It can happen to any player without warning!  All of a sudden you look at the game as if you have never played it before, you are unable to string together any form of cohesive check-mating attack, and even the most basic strategies and tactics seem difficult to comprehend. 
Your defenses go to pieces; you do not castle early enough or you make other elementary blunders.  You start losing major pieces because you do not realize that they are under attack until it is too late.  Moreover, this becomes a trend and not just the occasional one-off, and after too many games you just wonder what is going on.
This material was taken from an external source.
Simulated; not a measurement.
{"material": "amorphous Ti₀.₆Ge₀.₄O₂ on GaN", "family": "amorphous insulators on GaN and silicon carbide", "design": {"channel": "GaN", "host": "Ti", "guest": "Ge", "share": 0.4, "nitrogen": 0}, "what": "one cell of amorphous Ti₀.₆Ge₀.₄O₂", "formula": "Ti21Ge14O70", "method": "Quenched from the melt with the learned potential PET-MAD, which also gave the vibrations, and relaxed with its cell in r²SCAN (our DFT code). The gap with vibrations is from one snapshot, so its difference from the gap at rest is noisy. A gap is at Γ. It passes over one filled level for every 20 anions, and up to as many empty ones that are spread over fewer than ten atoms. The optical permittivity is from r²SCAN in VASP.", "check_against_measurements": {"summary": "Barriers for holes were compared with 18 photoemission values from three groups, mostly of simple oxides on GaN. A change of insulator within one group's values was 0.63 eV off, against 1.03 eV for predicting no change, but among the metal oxides alone it was hardly better than predicting no change. Barriers for electrons failed the same check (1.6 eV off, no better than no change), and oxynitrides, the interface's own dipole and the other properties are unchecked.", "properties": {"barrier for holes": {"bar": "missed, with an error in a change of 0.63 eV, where 0.5 was allowed and predicting no change gives 1.03", "least_change_taken_as_resolved": "0.65 eV"}}, "failed": {"barrier for electrons": "an error in a change of 1.63 eV, against a bar of 0.50 and 1.60 for predicting no change"}}, "known_limit": "Against 12 measured cases on GaN and SiC, ten of this method's conduction edges were within about 0.8 eV, as often high as low. MgO's was about 3 eV too low, and that of an oxide of Al and Ti 1.5 eV too high. So a change in the barrier for electrons between insulators was no better than predicting none.", "caveats": ["By our own rule, a cell is partly crystallised if its cations' strongest Bragg peak is over half a perfect crystal's. Glassy ones have 0.15 to 0.4 of it, and some lie between.", "The hybrid's gaps of these glasses can miss those of real films by about 2 eV either way. Silica's is 9.9 eV against a measured 8.9 (Afanas'ev and Stesmans, 2000), and MgO's barriers on GaN are 2.3 eV for holes and 0.1 for electrons, against a measured 1.2 and 2.8 (Supardan and colleagues, 2019)."], "quench_ps": 15.0, "partly_crystallised": false, "density_g_cm3": 3.224, "optical_permittivity_zz": 3.402, "gap_ev": {"r2scan": 3.768, "hse06": 5.015, "dielectric_dependent_pbe0": 6.229, "dielectric_dependent_pbe0_with_vibrations": 5.97}, "cations": {"Ge": {"anions_around": 4.214, "median_bond_angstrom": 1.753}, "Ti": {"anions_around": 4.905, "median_bond_angstrom": 1.865}}, "largest_force_left_ev_angstrom": 0.039, "structure_from_learned_potential": {"lattice_angstrom": [[11.692, 0.0, 0.0], [0.0, 11.692, 0.0], [0.0, 0.0, 11.692]], "sites_fractional": [["O", 0.1576, 0.6619, 0.9347], ["Ge", 0.1612, 0.2231, 0.2872], ["Ti", 0.7647, 0.3151, 0.028], ["O", 0.1461, 0.7877, 0.1452], ["Ge", 0.4359, 0.0631, 0.9244], ["O", 0.1923, 0.9927, 0.4284], ["O", 0.466, 0.2205, 0.2635], ["Ge", 0.7665, 0.0581, 0.1154], ["O", 0.7676, 0.5223, 0.6823], ["O", 0.1582, 0.1953, 0.5639], ["Ti", 0.3971, 0.7617, 0.3609], ["O", 0.1475, 0.5502, 0.1491], ["O", 0.6092, 0.9424, 0.5553], ["Ti", 0.2623, 0.384, 0.8193], ["O", 0.9831, 0.8723, 0.7293], ["O", 0.2048, 0.688, 0.6866], ["O", 0.7987, 0.2936, 0.2078], ["O", 0.4221, 0.1321, 0.0549], ["O", 0.9888, 0.0161, 0.5609], ["Ti", 0.6978, 0.6126, 0.0232], ["O", 0.58, 0.4117, 0.3067], ["O", 0.0271, 0.7725, 0.5074], ["Ti", 0.433, 0.3595, 0.321], ["O", 0.0969, 0.1423, 0.9987], ["O", 0.1047, 0.3082, 0.8242], ["O", 0.2358, 0.378, 0.6581], ["O", 0.7634, 0.32, 0.6246], ["Ti", 0.6992, 0.7158, 0.2894], ["O", 0.5614, 0.6682, 0.9608], ["O", 0.7789, 0.9284, 0.0441], ["O", 0.9352, 0.0168, 0.8767], ["Ti", 0.7255, 0.4292, 0.268], ["Ti", 0.0736, 0.2948, 0.9909], ["Ti", 0.5073, 0.7882, 0.8789], ["O", 0.4031, 0.9619, 0.6595], ["O", 0.4157, 0.3789, 0.4774], ["O", 0.99, 0.3748, 0.597], ["O", 0.7463, 0.3622, 0.8785], ["Ti", 0.3275, 0.8285, 0.6518], ["O", 0.6093, 0.2901, 0.0691], ["Ti", 0.4956, 0.0468, 0.5652], ["O", 0.7445, 0.5753, 0.3184], ["O", 0.0993, 0.0802, 0.7398], ["O", 0.3598, 0.4356, 0.2004], ["O", 0.4889, 0.9247, 0.9486], ["O", 0.3594, 0.7654, 0.8137], ["Ti", 0.3005, 0.2968, 0.5431], ["Ge", 0.2545, 0.6542, 0.8232], ["O", 0.9711, 0.6516, 0.7289], ["O", 0.8221, 0.3753, 0.4014], ["Ti", 0.7633, 0.1591, 0.6023], ["Ge", 0.9439, 0.0226, 0.7176], ["O", 0.242, 0.1058, 0.2381], ["O", 0.8181, 0.7845, 0.3676], ["Ti", 0.8236, 0.6657, 0.7546], ["Ti", 0.8596, 0.4395, 0.5392], ["O", 0.2559, 0.2959, 0.3772], ["Ge", 0.7058, 0.3981, 0.7423], ["O", 0.2977, 0.0666, 0.8695], ["O", 0.7262, 0.4778, 0.1051], ["Ti", 0.1354, 0.0322, 0.5661], ["Ti", 0.0578, 0.2613, 0.6751], ["O", 0.5736, 0.8077, 0.7455], ["O", 0.8568, 0.0763, 0.2337], ["O", 0.6035, 0.1605, 0.6258], ["Ti", 0.0603, 0.7656, 0.6556], ["Ge", 0.5367, 0.181, 0.1371], ["O", 0.7195, 0.7165, 0.1357], ["O", 0.9, 0.5786, 0.4934], ["Ge", 0.4934, 0.2395, 0.7372], ["O", 0.1874, 0.892, 0.6371], ["O", 0.3965, 0.196, 0.6254], ["Ti", 0.1473, 0.0449, 0.8897], ["Ge", 0.1504, 0.67, 0.2381], ["O", 0.7891, 0.1636, 0.0129], ["Ge", 0.8657, 0.8927, 0.9278], ["Ge", 0.2321, 0.4319, 0.1296], ["Ge", 0.1, 0.7826, 0.0037], ["O", 0.018, 0.6575, 0.3024], ["O", 0.143, 0.3108, 0.1632], ["O", 0.4196, 0.0673, 0.4313], ["O", 0.0231, 0.2103, 0.3391], ["Ge", 0.3094, 0.0193, 0.3407], ["O", 0.77, 0.7489, 0.6219], ["O", 0.3646, 0.8929, 0.2858], ["Ti", 0.6986, 0.8714, 0.6692], ["O", 0.5342, 0.1276, 0.8308], ["O", 0.7798, 0.8243, 0.8245], ["O", 0.9171, 0.1798, 0.6907], ["O", 0.1578, 0.8984, 0.9333], ["Ge", 0.9327, 0.7024, 0.4164], ["O", 0.5448, 0.7288, 0.3278], ["O", 0.9528, 0.7853, 0.988], ["O", 0.794, 0.1517, 0.4562], ["O", 0.3766, 0.7771, 0.515], ["O", 0.9373, 0.3413, 0.0164], ["O", 0.7898, 0.0111, 0.6804], ["O", 0.2772, 0.6698, 0.3159], ["Ti", 0.8678, 0.2041, 0.3221], ["O", 0.7882, 0.6111, 0.9], ["O", 0.6266, 0.0652, 0.1699], ["O", 0.3255, 0.5267, 0.8282], ["O", 0.2126, 0.3973, 0.984], ["O", 0.3778, 0.2925, 0.8301], ["O", 0.5591, 0.3747, 0.7292]]}, "structure_after_r2scan": {"lattice_angstrom": [[11.623, 0.272, -0.04], [0.272, 12.115, 0.184], [-0.04, 0.184, 11.5]], "sites_fractional": [["O", 0.1825, 0.6711, 0.9423], ["Ge", 0.1624, 0.2225, 0.2833], ["Ti", 0.7632, 0.315, 0.0266], ["O", 0.1478, 0.7787, 0.1561], ["Ge", 0.4248, 0.0667, 0.9331], ["O", 0.1957, 0.0081, 0.4288], ["O", 0.483, 0.2201, 0.2688], ["Ge", 0.7761, 0.0604, 0.1095], ["O", 0.7605, 0.5189, 0.6774], ["O", 0.1579, 0.1964, 0.5717], ["Ti", 0.3988, 0.7617, 0.358], ["O", 0.1538, 0.5476, 0.1516], ["O", 0.6076, 0.9509, 0.5661], ["Ti", 0.2603, 0.385, 0.8115], ["O", 0.9847, 0.8745, 0.727], ["O", 0.2051, 0.6907, 0.6854], ["O", 0.7949, 0.2923, 0.2077], ["O", 0.4212, 0.142, 0.0589], ["O", 0.9913, 0.0255, 0.5586], ["Ti", 0.6927, 0.6101, 0.0215], ["O", 0.5806, 0.4136, 0.306], ["O", 0.0185, 0.7734, 0.5043], ["Ti", 0.4391, 0.3546, 0.3179], ["O", 0.0829, 0.1458, 0.0047], ["O", 0.1063, 0.3033, 0.8196], ["O", 0.2393, 0.3834, 0.6494], ["O", 0.7585, 0.3215, 0.6202], ["Ti", 0.7016, 0.711, 0.2815], ["O", 0.5524, 0.6751, 0.969], ["O", 0.793, 0.9312, 0.0487], ["O", 0.9403, 0.0089, 0.8796], ["Ti", 0.726, 0.4297, 0.2678], ["Ti", 0.0716, 0.295, 0.9892], ["Ti", 0.4983, 0.8001, 0.8918], ["O", 0.3894, 0.965, 0.654], ["O", 0.4159, 0.3691, 0.4744], ["O", 0.9853, 0.3699, 0.5999], ["O", 0.7459, 0.3664, 0.8751], ["Ti", 0.3266, 0.8319, 0.6477], ["O", 0.608, 0.2911, 0.0623], ["Ti", 0.4889, 0.0508, 0.57], ["O", 0.7391, 0.572, 0.3159], ["O", 0.0967, 0.0755, 0.7432], ["O", 0.3635, 0.4211, 0.1876], ["O", 0.4628, 0.9267, 0.9655], ["O", 0.3669, 0.7594, 0.8053], ["Ti", 0.2971, 0.2958, 0.5392], ["Ge", 0.2654, 0.6518, 0.8201], ["O", 0.9674, 0.6577, 0.7263], ["O", 0.8258, 0.3787, 0.4], ["Ti", 0.7609, 0.1639, 0.6039], ["Ge", 0.9448, 0.0218, 0.7177], ["O", 0.2476, 0.1106, 0.2319], ["O", 0.8209, 0.7723, 0.3575], ["Ti", 0.8179, 0.6617, 0.7476], ["Ti", 0.8562, 0.4395, 0.5384], ["O", 0.2529, 0.292, 0.3741], ["Ge", 0.6987, 0.3982, 0.7364], ["O", 0.2848, 0.0784, 0.8794], ["O", 0.7225, 0.4746, 0.1019], ["Ti", 0.1385, 0.0361, 0.5697], ["Ti", 0.0509, 0.2523, 0.6788], ["O", 0.5761, 0.838, 0.769], ["O", 0.8617, 0.0782, 0.2336], ["O", 0.6026, 0.162, 0.6309], ["Ti", 0.0579, 0.7672, 0.6544], ["Ge", 0.5415, 0.1842, 0.1341], ["O", 0.7265, 0.7116, 0.1255], ["O", 0.8978, 0.5767, 0.499], ["Ge", 0.4934, 0.2349, 0.738], ["O", 0.1819, 0.8889, 0.6295], ["O", 0.3942, 0.1936, 0.626], ["Ti", 0.1371, 0.0464, 0.9015], ["Ge", 0.1594, 0.6585, 0.244], ["O", 0.7978, 0.1682, 0.0098], ["Ge", 0.8744, 0.887, 0.9294], ["Ge", 0.2312, 0.4282, 0.122], ["Ge", 0.1129, 0.7838, 0.0093], ["O", 0.0321, 0.6375, 0.3163], ["O", 0.1432, 0.3129, 0.1582], ["O", 0.4245, 0.0633, 0.4269], ["O", 0.0242, 0.2095, 0.3352], ["Ge", 0.3128, 0.02, 0.3374], ["O", 0.7532, 0.7515, 0.626], ["O", 0.3587, 0.8928, 0.2855], ["Ti", 0.7011, 0.8799, 0.6804], ["O", 0.5248, 0.1172, 0.8324], ["O", 0.7905, 0.8232, 0.826], ["O", 0.9106, 0.1772, 0.696], ["O", 0.1639, 0.9046, 0.9506], ["Ge", 0.9362, 0.6924, 0.4172], ["O", 0.5469, 0.7314, 0.3206], ["O", 0.966, 0.7794, 0.9864], ["O", 0.7895, 0.1579, 0.4548], ["O", 0.3832, 0.7784, 0.5146], ["O", 0.9353, 0.3453, 0.0153], ["O", 0.7913, 0.0137, 0.6802], ["O", 0.2896, 0.6631, 0.319], ["Ti", 0.8684, 0.2001, 0.3194], ["O", 0.7793, 0.6103, 0.8947], ["O", 0.6332, 0.0668, 0.1581], ["O", 0.3259, 0.5211, 0.8215], ["O", 0.2029, 0.4008, 0.9756], ["O", 0.3753, 0.2904, 0.8291], ["O", 0.5536, 0.3672, 0.7303]]}, "run_times": ["r²SCAN and HSE06 on the channel's crystal in our DFT code (4 atoms): 11 s on 16 vCPUs (Intel Xeon).", "melt, quench and vibrations of the glass with PET-MAD, 6 runs (105 atoms): 1,888 to 2,292 s each on 4 vCPUs (AMD EPYC).", "r²SCAN relaxation of the glass in our DFT code, 6 runs (105 atoms): 163 to 594 s each on 16 vCPUs (AMD EPYC, Intel Xeon).", "levels of the glass in our DFT code, once with HSE06 and twice with dielectric-dependent PBE0, 6 runs (105 atoms): 386 to 1,176 s each on 16 vCPUs (AMD EPYC, Intel Xeon).", "melt and quench of the insulator on the channel with PET-MAD, 10 runs (291 atoms): 1,417 to 1,939 s each on 16 vCPUs (AMD EPYC).", "r²SCAN relaxation of the stack in our DFT code, 10 runs (381 atoms): 364 to 1,526 s each on 16 vCPUs (AMD EPYC, Intel Xeon)."]}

These are strong indications that you have contracted the chess player's equivallent of writer's block!!  Chances are that your chess playing brain has come to a major cross-roads, where it is telling you that you may have reached the highest level that you ever will do; that is, the fairly good level of play that you had reached prior to this affliction.  I repeat, may have... 
But what are the reasons, and can you ever get out of it?  The reasons are probably that you have found standard openings, etc, to be ineffective or inconclusive against any decent player, and that even if you yourself do not make any major blunders, the best situations that you end up in are more often than not, tit-for-tat type games where any real progress becomes very difficult; because both yourself and your opponant/s have been sticking to standard booklines - and so your chess playing brain, after a while, may simply give up.  This usually will happen to good average club-level players; who didn't learn the game early enough or consistantly enough to open the right mental pathways to become very strong players, but there can be another, very common reason, and luckily a way out of this syndrome.
You may be playing too much chess, and have gone into overload!  You have become chess-brain dead!  Remember, when you play chess, you are not just playing chess.  The way out maybe to reduce the amount you are playing for a short period or so; that is the number of games you play in a day, and or the number of days you play in a week, and so forth.  This should recharge the batteries and get your cogwheel's back into gear.